→ DESCRIPTION OF THE TASK: Without changing anything, output the records below.

Stored data entries:
_____
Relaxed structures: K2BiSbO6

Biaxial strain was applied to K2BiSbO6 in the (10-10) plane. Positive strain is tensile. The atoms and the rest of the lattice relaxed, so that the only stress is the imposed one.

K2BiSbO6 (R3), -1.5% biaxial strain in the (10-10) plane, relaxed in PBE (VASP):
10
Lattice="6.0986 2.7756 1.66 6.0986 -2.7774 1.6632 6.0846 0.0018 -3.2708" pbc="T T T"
_____
→ OUTPUT FOR THIS EXERCISE:
Relaxed structures: K2BiSbO6

Biaxial strain was applied to K2BiSbO6 in the (10-10) plane. Positive strain is tensile. The atoms and the rest of the lattice relaxed, so that the only stress is the imposed one.

K2BiSbO6 (R3), -1.5% biaxial strain in the (10-10) plane, relaxed in PBE (VASP):
10
Lattice="6.0986 2.7756 1.66 6.0986 -2.7774 1.6632 6.0846 0.0018 -3.2708" pbc="T T T"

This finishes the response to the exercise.